After the first couple experiences we bought a small can of the Cambodian equivalent of Raid. I think it was called Raider. I didn't ever use it on regular house spiders, only the Godzilla variety. And if you are thinking that we must have been staying in some pretty bad shit-holes, think again. Our worst incident was in a pretty nice hotel room on the 5th floor. The Raid was a last resort. We learned to give our rooms a good shaking up and see what came crawling out from underneath and behind the furniture. If I could shoo it out of the room, it was a win-win situation. If I could not - sorry bro. Don't freak out and think you will see horrific spiders in ever hotel, just be prepared. Out of a whole month I would say there were 5 "incidents" and only twice ended in Raid. This is just something I wish we had been mentally prepared for, thus I'm sharing our experience and our solution.


This is my final tip and I think my most important one. We got to some amazing places around Cambodia. I will narrow this down to my 3 favorite places we visited to give you an idea of what's out there off the main tourist loops.

We learned that in the south the locals tend to go to Kep whereas the tourist flock to nearby Kampot. We headed to the sleepy seaside village of Kep. It wasn't like there were no other travellers in Kep but we were just a handful. We were the only ones booked into our guesthouse. It was beautiful stone mosaic room on the edge of the National Park run by the loveliest family. We woke up in the morning to the sound of elephants trumpeting in the forest around us.

From Kep we went Rabbit Island. Boats leave first thing in the morning from the Kep pier and come back to pick you up early in the evening. You can also spend the night on the island in one of a handful of beach shacks. They are $10/night. You get 1 hour to charge your phone but no other electricity is available. There is also no indoor plumbing so you need to be cool with outhouses in the tropics. The first time we went, there were less than 10 people visiting the whole island. The second time was a cloudy (but beautiful) so it was even less. Meals were $1 for a curry and rice. Giant fruit smoothies were an additional $1. Hammocks and makeshift beach gazebos are free if you order food. There was no WiFi or phone coverage on the island. If you want to unplug and live rugged, Rabbit Island is a great hidden gem.

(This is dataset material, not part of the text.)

Simulation summary

With r²SCAN+rVV10, we obtain for a full inhibitor layer of aniline (bound by aniline + OH* → C6H6N* + H2O) on wurtzite CoO(0001) with 5.7 bridging OH per nm² (a model of cobalt's native oxide) (1.40 nm² cell, 3.6 molecules per nm²) an energy of the highest occupied electronic state of the slab with respect to the vacuum level of -4.07 eV and a conduction band minimum of the slab relative to vacuum of -3.14 eV.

Lastly is our adventure getting up north to Kratie. I'm not gonna lie, I am very used to all modes of transportation but this was some seriously rough travel. If you can tough out the temporary (at least 8 hours) discomfort it is well worth getting here.

Not only is Kratie situated in the remote far northern regions of Cambodia but the small town is nestled along the banks of the majestic Mekong River and home to the highly endangered Irrawaddy Dolphin. We hired a very kind local boatman to take us out in search of these rare freshwater dolphins. He asked us to tell others to make sure their boats stops the motor once they reach the dolphin's habitat. There are less that 92 individuals left on the planet spanning 3 countries. Our guide told us that it is likely we may not see them. We were very lucky and a group of about 4 swam around our boat for over an hour. This experience was pure gold and one of my favorite travel memories ever. Learn more about the Irrawaddy Dolphin HERE.

My final words to you are give yourself some time in Cambodia to explore, to meet the wonderfully hospitable people who live there and partake in their natural wonders. I found Cambodia to be such a safe and friendly place to really explore and have a few great adventures. I'm seriously itching to go back.